In real life most winter storms come in from the north. They bring with them cold air, low pressure, and generally moist air. This is usually a huge storm system that stretches the width of Utah. When it comes in it usually travels across the whole state and continues west. When this low pressure is approaching us from the north, winds begin to blow from the south since the pressure is higher in the south than the low pressure coming in. The wind coming in from the south is warmer and will raise our temperatures up many degrees. As the warm air approaches the low pressure, the air rises up and quickly expands and then cools. The moisture in the cooled air turns into clouds. As these clouds approach us, they could produce snow. It could drop between an inch to two feet of snow. The wind generally dies down but the snow keeps coming until the storm system passes over us. Afterward there is a lot of cold air behind it that can linger on for days.

Part Two: Summer Storm Simulation Bottle

  1. Get a two-liter bottle. We will call it the "Summer Storm Simulation Bottle".
  2. Put a ball needle in one of the holes of the rubber stopper so that it sticks all the way through.
  3. Stick the pointed end of the thermometer through the other hole of the rubber stopper.
  4. Put about one inch of room temperature water into the Simulation Bottle.
  5. Light a wooden match, blow it out, and stick the smoking end into the Simulation Bottle so the smoke goes into the bottle. When water vapor condenses into water droplets, they need dust particles to form around called condensation nuclei. (You may have to do this a couple of times to get enough smoke in the bottle.)
  6. Put the stopper on the opening of the Simulation Bottle by twisting it on so it is tight.
  7. With a ball pump, put about 5 pumps of air into the Simulation Bottle. (This creates a high pressure.)
  8. Look at the temperature gauge. What is happening to the temperature inside the Simulation Bottle? (It is going up.)
  9. Ask why they think the temperature is going up. (Because the bottle is under pressure the air molecules need more room in the bottle.
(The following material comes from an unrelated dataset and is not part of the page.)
from random starts, short hot dynamics, ligands placed anew and hops of anions. Only forms in which every ligand is whole and bonded to the reacting atom, and no other metal atom has moved by over 1.6 Å, were counted. Those counts include a deeper search, from new starts and with more moves of anions, for the surface without its Ga atom and 3 F. The vacancy was also searched without the limit on moves. Molecules' shapes and spins were searched with the learned potential OrbMol-v2. DFT relaxed the lowest one or few of each, and its own lowest is given. A lower form may exist.", "crystal": "The bulk crystal is GaF₃ in the space group R-3c, relaxed in r²SCAN+rVV10, with a 5×5×5 mesh of k-points."}, "known_errors": ["This sort missed our check against the temperatures at which chlorosilanes and TiCl₄ begin to etch fluoride powders, which tests only an order. Over 17 cases, the energy of an atom's whole removal from one flat face in r²SCAN+rVV10 put 28 of 38 like pairs (74%) in the measured order, where the mark was 75% and chance gives 50%. Those cases rest on seven slabs, and no other ligand or sort of surface was tested.", "A search with twice the effort and another seed led DFT to a form of one of the changed surfaces over 0.1 eV lower in 11 of 46 repeated cases (by up to 1.33 eV). Those repeats were made without any deeper search. On halides, slabs with 1.5 to 2.1 times the atoms changed 12 cases' energies by 0.076 eV on average (2.1% of their mean size), and by at most 0.22. VASP, on the same structures and where it found the same total moments, changed 26 cases' energies by 0.035 eV on average (1.3% of their mean size), and by at most 0.18. A finer k-mesh changed 24 cases' energies by 0.007 eV on average (0.2% of their mean size), and by at most 0.08.", "With two or more ligands on the atom, one search alone can miss a far lower form. On matching slabs of Hf and Zr compounds, its summed uptakes agreed within about 0.2 eV for one ligand, but with more they differed by 0.6 to 1.5 eV in 10 of 38 pairs. With a deeper search on both, 10 of 64 pairs still differed by 0.5 to 3.0 eV.", "Molecules and crystals passed our check of the changes between like cases, against measured or tabulated enthalpies, which include the vibrations that these energies lack. r²SCAN+rVV10's mean errors, with their shares of the enthalpies' mean size, were 0.17 eV (5%) for 19 sublimations of halides, 0.10 eV (9%) for 13 gaseous dimers and adducts, 0.31 eV (33%) for 9 gas reactions that each exchange two to four F for Cl (half of it from InF₃ alone) and 0.33 eV (35%) for 4 reactions that form gaseous acetylacetonates. In the first two groups its values mostly lie above the enthalpies. On r²SCAN+rVV10's structures the four shares were 4, 8, 50 and 52% in HSE06-D3(BJ); 11, 10, 39 and 46% in rev-vdW-DF2; 43, 42, 41 and 53% in RPBE; 4, 5, 35 and 24% in ωB97M-V.", "Energies are electronic ones, extrapolated to no smearing, with no zero-point, thermal or entropy terms and no spin–orbit coupling. They hold for this slab and coverage, and the slab's size wasn't varied for this case.", "These are differences between minima. No barrier was calculated, nor any decomposition of the ligands, and each gas is the one written molecule, though some would condense or form larger ones."], "values": [{"quantity": "energy to take up the last ligand from its acid", "definition": "[the starting surface] + HCOOH → [the surface with 1 HCOO on its Ga atom and 1 F fewer] + HF", "eV": {"r²SCAN+rVV10": -1.15, "HSE06-D3(BJ)": -1.06, "rev-vdW-DF2": -0.96, "RPBE": -0.45, "ωB97M-V": -1.15}, "agreement": "The 4 methods with dispersion agree on the sign, and span 0.19 eV, or 17% of r²SCAN+rVV10's value. RPBE, without dispersion, has the same sign as r²SCAN+rVV10."}, {"quantity": "energy for the atom to leave with its ligands", "definition": "[the surface with 1 HCOO on its Ga atom and 1 F fewer] → [the surface without its Ga atom and 3 F] + GaF₂(HCOO)", "eV": {"r²SCAN+rVV10": 5.43, "HSE06-D3(BJ)": 4.85, "rev-vdW-DF2": 4.31, "RPBE": 2.47, "ωB97M-V": 5.25}, "agreement": "The 4 methods with dispersion agree on the sign, and span 1.12 eV, or 21% of r²SCAN+rVV10's value. RPBE, without dispersion, has the same sign as r²SCAN+rVV10."}, {"quantity": "energy for the atom to leave as its plain halide", "definition": "[the starting surface] → [the surface without its Ga atom and 3 F] + GaF₃", "eV": {"r²SCAN+rVV10": 4.76, "HSE06-D3(BJ)": 4.23, "rev-vdW-DF2": 3.73, "RPBE": 2.28, "ωB97M-V": 4.55}, "agreement": "The 4 methods with dispersion agree on the sign, and span 1.03 eV, or 22% of r²SCAN+rVV10's value. RPBE, without dispersion, has the same sign as r²SCAN+rVV10."}, {"quantity": "energy of the whole removal from this site", "definition": "[the starting surface] + HCOOH → [the surface without its Ga atom and 3 F] + GaF₂(HCOO) + HF", "eV": {"r²SCAN+rVV10": 4.29, "HSE06-D3(BJ)": 3.8, "rev-vdW-DF2": 3.35, "RPBE": 2.02, "ωB97M-V": 4.1}, "agreement": "The 4 methods with dispersion agree on the sign, and span 0.94 eV, or 22% of r²SCAN+rVV10's value. RPBE, without dispersion, has the same sign as r²SCAN+rVV10."}, {"quantity": "energy of the vacancy's healing", "definition": "[the surface without its Ga atom and 3 F] → [the surface without its Ga atom and 3 F, with its other metal atoms free to change sites]", "eV": {"r²SCAN+rVV10": -0.32, "HSE06-D3(BJ)": -0.36, "rev-vdW-DF2": -0.34, "RPBE": -0.38, "ωB97M-V": -0.34}, "agreement": "The 4 methods with dispersion agree on the sign, and span 0.04 eV, or 12% of r²SCAN+rVV10's value. RPBE, without dispersion, has the same sign as r²SCAN+rVV10."}, {"quantity": "energy of the whole removal from the bulk crystal", "definition": "[one Ga atom's share of the bulk crystal] + HCOOH → GaF₂(HCOO) + HF", "eV": {"r²SCAN+rVV10": 2.46, "HSE06-D3(BJ)": 2.1, "rev-vdW-DF2": 1.83, "RPBE": 0.88, "ωB97M-V": 2.31}, "agreement": "The 4 methods with dispersion agree on the sign, and span 0.63 eV, or 26% of r²SCAN+rVV10's value. RPBE, without dispersion, has the same sign as r²SCAN+rVV10."}], "notes": ["The energies of leaving and removal are to the vacancy at the atom's own site. Adding the energy of healing gives them once its neighbours have moved."], "states": {"about": "All of these are r²SCAN+rVV10's, unless a key names another method. An atom's number is its place in the cell, and a bonded neighbour is any atom within about 1.3 times the sum of the covalent radii. A slab's gap and edges are those of the whole thin slab at its k-points, surface states and underside included, so they aren't the material's own. Where a molecule has no bound empty level, its LUMO is a state of its box. The dipole is the whole cell's, and is positive where its positive end is on top. Numbers differ from state to state. Positions are those of the reacting atom, its ligands and their bonded neighbours, or of the atoms around a vacancy, with the vacuum along +z.", "each": [{"state": "the starting surface", "formula": "Ga₄₈F₁₄₄", "bonded_neighbours_Å": {"Ga44": "F173 1.83, F96 1.84, F172 1.84, F171 1.85, F175 1.85"}, "bonds_that_tie_it_to_the_surface_Å": {"Ga44": [1.83, 1.84, 1.84, 1.85, 1.85]}, "bader_charges_e": {"Ga44": 2.23}, "gap_eV": {"r²SCAN+rVV10": 4.49, "HSE06-D3(BJ)": 6.03}, "band_edges_from_the_vacuum_eV": {"r²SCAN+rVV10": {"highest_filled": -10.25, "lowest_empty": -5.76}, "HSE06-D3(BJ)": {"highest_filled": -11.43, "lowest_empty": -5.4}}, "dipole_e_Å": 0.0, "positions_Å": "Ga44 1.17 7.77 14.68; F96 -0.48 7.32 15.37; F171 2.97 8.10 14.45; F172 1.01 9.45 15.44; F173 0.60 8.18 12.99; F175 1.55 5.98 14.48"}, {"state": "the surface with 1 HCOO on its Ga atom and 1 F fewer", "formula": "Ga₄₈CHO₂F₁₄₃", "bonded_neighbours_Å": {"Ga44": "F172 1.88, F171 1.88, F96 1.89, F173 1.91, F175 1.93, O192 1.92"}, "bonds_that_tie_it_to_the_surface_Å": {"Ga44": [1.88, 1.88, 1.89, 1.91, 1.93]}, "ligands'_bonds_to_metal_atoms_Å": ["HCOO: O192–Ga44 1.92, O194–Ga45 1.89"], "rise_from_its_starting_place_Å": 0.2, "bader_charges_e": {"Ga44": 2.22, "O192": -1.24, "O194": -1.25, "sum over the ligands": -0.62}, "gap_eV": {"r²SCAN+rVV10": 4.43, "HSE06-D3(BJ)": 5.81}, "band_edges_from_the_vacuum_eV": {"r²SCAN+rVV10": {"highest_filled": -9.67, "lowest_empty": -5.23}, "HSE06-D3(BJ)": {"highest_filled": -10.66, "lowest_empty": -4.86}}, "dipole_e_Å": 0.59, "positions_Å": "Ga44 1.25 7.67 14.88; Ga45 1.03 4.23 15.00; F96 -0.56 7.26 15.28; F171 3.02 8.09 14.41; F172 0.99 9.46 15.39; F173 0.69 8.10 13.10; F175 1.54 5.88 14.25; O192 1.64 7.07 16.66; C193 1.31 6.01 17.25; O194 0.90 4.92 16.75; H195 1.39 6.03 18.34"}, {"state": "HCOOH", "formula": "CH₂O₂", "bonded_neighbours_Å": {"H1": "O2 0.97"}, "bader_charges_e": {"H1": 0.59, "O4": -1.21}}, {"state": "HF", "formula": "HF", "bonded_neighbours_Å": {"H1": "F2 0.92"}, "bader_charges_e": {"H1": 0.72, "F2": -0.72}}, {"state": "the surface without its Ga atom and 3 F", "formula": "Ga₄₇F₁₄₁", "other_starts_relaxed_by_dft_lie_higher_by_eV": [0.08, 0.1, 0.12, 0.19], "bonded_neighbours_Å": {"F170": "Ga40 1.77", "F172": "Ga44 1.72", "F95": "Ga15 1.73", "Ga47": "F180 1.72, F158 1.84, F173 1.89, F166 1.92, F76 1.93", "Ga44": "F172 1.72, F168 1.85, F169 1.89, F98 1.91, F171 1.92", "Ga45": "F179 1.72, F140 1.83, F127 1.86, F148 1.94, F167 1.97", "Ga31": "F174 1.86, F138 1.87, F141 1.90, F139 1.91, F137 1.92, F140 1.94"}, "gap_eV": {"r²SCAN+rVV10": 4.33, "HSE06-D3(BJ)": 5.87}, "dipole_e_Å": 0.64, "positions_Å": "Ga31 8.52 7.81 14.83; Ga44 1.09 4.17 14.93; Ga45 5.00 7.67 15.12; Ga47 1.45 11.27 14.92; F95 12.64 7.85 16.36; F170 0.66 8.26 12.97; F172 1.39 5.84 15.25"}, {"state": "GaF₂(HCOO)", "formula": "GaCHO₂F₂", "bonded_neighbours_Å": {"Ga1": "F3 1.72, F2 1.72, O4 1.98, O6 1.98, C5 2.29"}, "bader_charges_e": {"Ga1": 2.03, "F2": -0.71, "F3": -0.71, "O4": -1.21, "O6": -1.21}, "homo_lumo_gap_eV": {"r²SCAN+rVV10": 6.51, "HSE06-D3(BJ)": 7.94}, "positions_Å": "Ga1 8.55 9.16 7.95; F2 8.67 9.92 9.49; F3 9.06 9.98 6.51; O4 8.94 7.22 7.96; C5 7.70 7.04 7.80; O6 6.93 8.04 7.72; H7 7.30 6.02 7.73"}, {"state": "GaF₃", "formula": "GaF₃", "bonded_neighbours_Å": {"Ga1": "F4 1.72, F2 1.72, F3 1.72"}, "bader_charges_e": {"Ga1": 2.07, "F4": -0.69}}, {"state": "the surface without its Ga atom and 3 F, with its other metal atoms free to change sites", "formula": "Ga₄₇F₁₄₁", "other_starts_relaxed_by_dft_lie_higher_by_eV": [0.2, 0.21, 0.41, 0.52], "bonded_neighbours_Å": {"F170": "Ga40 1.91, Ga47 2.00", "Ga47": "F169 1.71, F168 1.84, F158 1.85, F180 1.99, F170 2.00", "F169": "Ga47 1.71", "F168": "Ga47 1.84, Ga45 1.91", "F172": "Ga44 1.73", "Ga15": "F95 1.72, F137 1.87, F96 1.87, F97 1.88, F99 1.94", "F95": "Ga15 1.72", "Ga44": "F172 1.73, F179 1.86, F167 1.86, F171 1.91, F98 1.92"}, "gap_eV": {"r²SCAN+rVV10": 4.45, "HSE06-D3(BJ)": 6.0}, "dipole_e_Å": 0.35}]}, "run_times": ["r²SCAN+rVV10 relaxation in our DFT code, with the learned potential PET-MAD choosing the steps, 12 runs (188 to 195 atoms): 59 to 291 s each on 16 vCPUs (AMD EPYC, Intel Xeon).", "r²SCAN+rVV10 single point in our DFT code, with a search for lower electronic states, 12 runs (188 to 195 atoms): 98 to 434 s each on 16 vCPUs (AMD EPYC).", "search for low forms with the learned potential PET-MAD and D3(BJ), 5 runs (188 to 195 atoms): 2,524 to 4,671 s each on 16 vCPUs (AMD EPYC, Intel Xeon).", "search for low forms with the learned potential PET-MAD and D3(BJ) (192 atoms): 2,441 s on 32 vCPUs (Intel Xeon).", "rev-vdW-DF2 single point in our DFT code, with a search for lower electronic states, 4 runs (188 to 195 atoms): 71 to 103 s each on 16 vCPUs (AMD EPYC).", "RPBE single point in our DFT code, with a search for lower electronic states, 4 runs (188 to 195 atoms): 50 to 97 s each on 16 vCPUs (AMD EPYC, Intel Xeon).", "HSE06-D3(BJ) single point in our DFT code, with a search for lower electronic states, 3 runs (188 to 192 atoms): 20 to 22 s each on one H200.", "ωB97M-V single point in our DFT code, with a search for lower electronic states, 2 runs (188 to 192 atoms): 56 to 58 s each on one H200.", "HSE06-D3(BJ) single point in our DFT code, with a search for lower electronic states (195 atoms): 1,442 s on 16 vCPUs (Intel Xeon).", "a run of our DFT code that needed more memory (195 atoms): 843 s on 16 vCPUs (Intel Xeon).", "ωB97M-V single point in our DFT code, with a search for lower electronic states (195 atoms): 1,728 s on 32 vCPUs (AMD EPYC).", "search for a molecule's low forms with the learned potential OrbMol-v2, 4 runs (2 to 7 atoms): 11 to 17 s each on 8 vCPUs (AMD EPYC).", "r²SCAN+rVV10 relaxation of a molecule in our DFT code, with the learned potential OrbMol-v2 choosing the steps, 4 runs (2 to 7 atoms): 12 to 23 s each on 16 vCPUs (AMD EPYC).", "r²SCAN+rVV10 single point of a molecule in our DFT code, with a search for lower electronic states, 4 runs (2 to 7 atoms): 29 to 61 s each on 8 vCPUs (AMD EPYC).", "rev-vdW-DF2 single point of a molecule in our DFT code, with a search for lower electronic states, 4 runs (2 to 7 atoms): 18 to 29 s each on 8 vCPUs (AMD EPYC).", "RPBE single point of a molecule in our DFT code, with a search for lower electronic states, 4 runs (2 to 7 atoms): 9 to 14 s each on 8 vCPUs (AMD EPYC).", "HSE06-D3(BJ) single point of a molecule in our DFT code, with a search for lower electronic states, 3 runs (2 to 5 atoms): 19 to 28 s each on 8 vCPUs (AMD EPYC).", "ωB97M-V single point of a molecule in our DFT code, with a search for lower electronic states, 3 runs (2 to 5 atoms): 61 to 72 s each on 8 vCPUs (AMD EPYC).", "ωB97M-V single point in our DFT code, with a search for lower electronic states (188 atoms): 59 s on one H100.", "HSE06-D3(BJ) single point of a molecule in our DFT code, with a search for lower electronic states (7 atoms): 9 s on one H200.", "ωB97M-V single point of a molecule in our DFT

They cannot escape and are hitting each other and creating heat. Then in turn because they are creating more heat they want more room and it will get warmer and warmer inside.)
  10. Tell the students that just like the Simulation Bottle, there is high pressure over us in the summer that creates a lot of heat. The air molecules are hitting against each other making the air warmer and warmer around us.
  11. Let's see what happens when the rubber stopper is taken off. (Twist off the rubber stopper.)
  12. Ask the students what happened in the bottle? (A cloud formed.)
  13. Ask the students why a cloud formed? (High pressure quickly went into a lower pressure area. When this happened the air molecules expanded and produced cold air. Because there was moisture in the air, the water vapor condensed and turned into tiny water droplets forming a cloud.)
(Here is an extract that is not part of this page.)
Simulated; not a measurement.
{"formula": "CoPtSbO6", "space_group": "P4_2nm", "property": "altermagnetism and spin splitting", "method": {"name": "r²SCAN+U (U = 2.3 eV on Co)", "program": "dft", "known_error": "Its classing of a given order agreed with a second analysis for all 137 antiferromagnets in our tests, so it is as sure as the calculated order and structure."}, "notes": ["These values belong to the calculated collinear order, which may well not be the real one, and another order would have others.", "In the calculated order, spins are opposed in half of the Co–Co pairs at 4.57 Å and in half at 5.68 Å. The real crystal's pattern can be another.", "The values leave out spin–orbit coupling.", "The remaining notes are on the crystal's structure and ground state.", "In our tests on oxides, the gap in r²SCAN with a U missed measured ones by 0.5 eV on average, and was about as often too wide as too narrow.", "r²SCAN+U can choose the wrong magnetic order, or give one to a crystal that really has none."], "values": {"is_altermagnet": false, "largest_spin_moment_within_a_sphere_μB": 3.01, "best_other_order_less_best_altermagnet_meV_per_magnetic_atom": -12}, "structure": {"cell": {"a": 4.573, "c": 9.337}, "sites": [["Co", "2a", 0, 0, 0], ["Pt", "2a", 0, 0, 0.335], ["Sb", "2a", 0, 0, 0.6698], ["O", "4c", 0.1917, 0.1917, 0.1668], ["O", "4c", 0.1927, 0.1927, 0.8354], ["O", "4c", 0.1945, 0.1945, 0.503]], "relaxed_in": "r²SCAN+U (U = 2.3 eV on Co)", "starting_structure": "a guess, made by putting other elements into another crystal's structure, and relaxing or resizing it with learned potentials"}, "ground_state": {"method": "r²SCAN+U", "program": "dft", "energy_above_hull_meV_per_atom": 12, "magnetic_order": "antiferromagnetic", "kind_of_order_is_decided_in_this_method": false}, "notes_on_the_results": {"notes": ["It isn't an altermagnet, since a translation takes one spin's atoms to the other's, which makes the two spins' bands the same at every k-point. Of the orders that were searched, the best altermagnet lies 12 meV per Co higher."]}}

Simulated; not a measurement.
{"formula": "BiRhSbO6", "space_group": "P-31c", "property": "plasma frequency and Fermi velocity", "method": {"name": "r²SCAN", "program": "The DFT code and BoltzTraP2 26.3.1", "known_error": "In our tests on 28 metals, its plasma frequencies missed the measured ones by 13% in the median and were mostly too high, most of all in the magnets Fe and FeSn, at 1.7 and 2.6 times the measured."}, "notes": ["BoltzTraP2 interpolated the bands from 126 irreducible k-points. The sums over the Fermi surface are at 300 K, without spin–orbit coupling. The plasma frequency is Drude's, unscreened. All electrons are taken to have one mean free path λ, which isn't calculated. Correlations that make electrons heavier are left out.", "These are the figures of the magnetic order that is given, and can change much with that order.", "The remaining notes are on the crystal's structure and ground state.", "Without a U, r²SCAN can turn an insulating oxide or halide with moments into a metal.", "The magnetic orders were compared without spin–orbit coupling, which is strong on Rh, and can change which is lowest.", "r²SCAN can give a metal moments that are too large, or that the real one lacks, and can choose the wrong order."], "structure": {"cell": {"a": 5.246, "c": 9.858}, "sites": [["Bi", "2b", 0, 0, 0], ["Rh", "2c", "1/3", "2/3", 0.25], ["Sb", "2d", "2/3", "1/3", 0.25], ["O", "12i", 0.0007, 0.366, 0.1395]], "relaxed_in": "r²SCAN", "starting_structure": "a calculated one from the Alexandria database"}, "values": {"plasma_frequency_eV": 1.37, "rms_fermi_velocity_1e5_m_per_s": 1.35, "resistivity_times_mean_free_path_1e-16_ohm_m2": 38.1, "lowest_plasma_frequency_eV": 1.13, "highest_plasma_frequency_eV": 1.47, "resistivity_times_mean_free_path_along_best_axis_1e-16_ohm_m2": 34.0, "resistivity_times_mean_free_path_along_worst_axis_1e-16_ohm_m2": 50.2, "spin_polarisation_of_current_percent": -81}, "ground_state": {"method": "r²SCAN", "program": "dft", "energy_above_hull_meV_per_atom": 70, "magnetic_order": "ferromagnetic"}, "notes_on_the_results": {"notes": ["The plasma frequency is 1.47 eV in the ab plane and 1.13 along c, with a root mean square of 1.37.", "The resistivity times λ is 34.0 × 10⁻¹⁶ Ω m² in the ab plane and 50.2 along c, with a harmonic mean of 38.1.", "The mean plasma frequency is 0.42 eV for the majority spin and 1.30 eV for the minority spin, which add in squares. In these sums the two spins have 0.06 and 0.45 states per eV and atom, with root-mean-square velocities of 1.24 and 1.36 × 10⁵ m/s. With one relaxation time, the current's spin polarisation is 81%, in favour of the minority spin."]}, "run_times": {"this_property": ["r²SCAN single point with band energies, 3 runs (18 atoms, 600 k-points, spin-polarised): from 25 s (bands at 50 k-points) to 89 s (bands at 126 k-points) on 16 vCPUs, summing to 3.2 min.", "BoltzTraP2, band interpolation and Boltzmann transport, 2 runs (18 atoms, 10 bands): 4 s (50 irreducible k-points) and 4 s (126 irreducible k-points) on 4 vCPUs (AMD EPYC).", "Together these used 51 vCPU-minutes."]}}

    In real life, most summer storms come in from the south because the air pressure in Utah is a little less than in Arizona a New Mexico. As the winds move in from the south it can bring in moisture from the Pacific Ocean. As the hot air in Utah is rising because of convection currents it creates a low pressure in the upward current. The winds that come in from the south carrying moisture get caught in this convection current and move up. As the moist air moves up it expands. When the air expands it cools turning the moisture into a cloud. As more and more air comes in, the cloud gets bigger and bigger turning it into a huge cumulonimbus cloud. These clouds can rise up as far as 25,000 feet. They are also known as thunderheads. These are the clouds that cause thunder and lightning, produce hail and/or heavy rainfall, and violent winds. The violent winds are caused by the air rushing into the low pressure of the convection current. The huge storm clouds gradually move on. The storm turns into a summer rain caused by the lingering clouds behind the storm clouds. It will rain less and less and the thunder and lightning can only be heard and seen off into the distance. The storm leaves behind it cooler, comfortable air.

  14. Look at the temperature in the Simulation Bottle. (It is low again because the pressure is gone and the fast moving air caused it to drop.
  15. Twist the rubber stopper on the top of the Simulation Bottle again. Pump in some more air. What is happening to the cloud? (It is disappearing. There is a high pressure inside the bottle making the air heat up and turning the cloud back into water vapor.)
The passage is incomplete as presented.